No Excuse for poor practice

A recent High Court move which could have blocked a number of solicitor's negligence actions has failed.

In a case closely followed by a number of firms with pending negligence actions and also by the Solicitors Indemnity Fund, the High Court refused an application to throw out part of a negligence action as frivolous, vexatious and an abuse of the court process. The action centred on settlement of ancillary divorce proceedings.

The events which led to the dispute involved the separation in 1986, and later the divorce, of an American woman married to an Englishman. As part of the divorce proceedings, settlement was reached for ancillary relief and approved in 1988 by Judge Garfitt at Cambridge County Court.

However, the wife mounted a negligence claim against her Cambridge solicitors Miller & Co, on the adequacy of the settlement.

The law firm applied to have part of the action struck out, arguing that because the consent order had gained judicial approval it had to be seen as a "final order of the court".

It claimed that to allow the actions to continue would amount to a collateral attack on a final decision taken by a court of competent jurisdiction. Any challenge, the firm argued, should be mounted in the Court of Appeal or by an application to set aside, not by way of a separate negligence action.

However, that argument was rejected by Mr Justice McKinnon at a chambers hearing in the Queen's Bench Division. And because of the relevance of the case the judge gave leave for the matter to be reported.

Had this argument succeeded, Ian Pattinson, a partner in the litigation department of Cambridge office of Hewitson Becke & Shaw, which represents the wife, said it would have paved the way for the same ploy to be used to block other negligence claims in respect of court-approved settlements in the matrimonial field.

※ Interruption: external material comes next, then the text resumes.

DFT results

Ba3PSb [Pmmn] by HSE06 => density 4.689 g cm⁻³, mean distance to the closest neighbouring atom 3.282 angstrom, cell parameter a 4.941 angstrom, b-axis length 7.896 angstrom, lattice parameter c 10.25 angstrom, Ba-site bond length averaged over the 3 nearest neighbours 3.297 angstrom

The case may yet go on to appeal on this point, but Pattinson thinks the arguments were unrealistic. "I do not recall any settlement of this nature not being substantially approved by a judge," he said.

"My experience is that courts are unlikely to examine the terms of a settlement closely if both parties are legally represented and it is virtually unknown for the courts to refuse to approve agreed terms."

Pattinson said that if the judge had allowed the application to be struck out, the way would have been clear for similar negligence actions to be struck out, an approach he believes would have been wrong given the practical approach of judges to settlements negotiated by solicitors.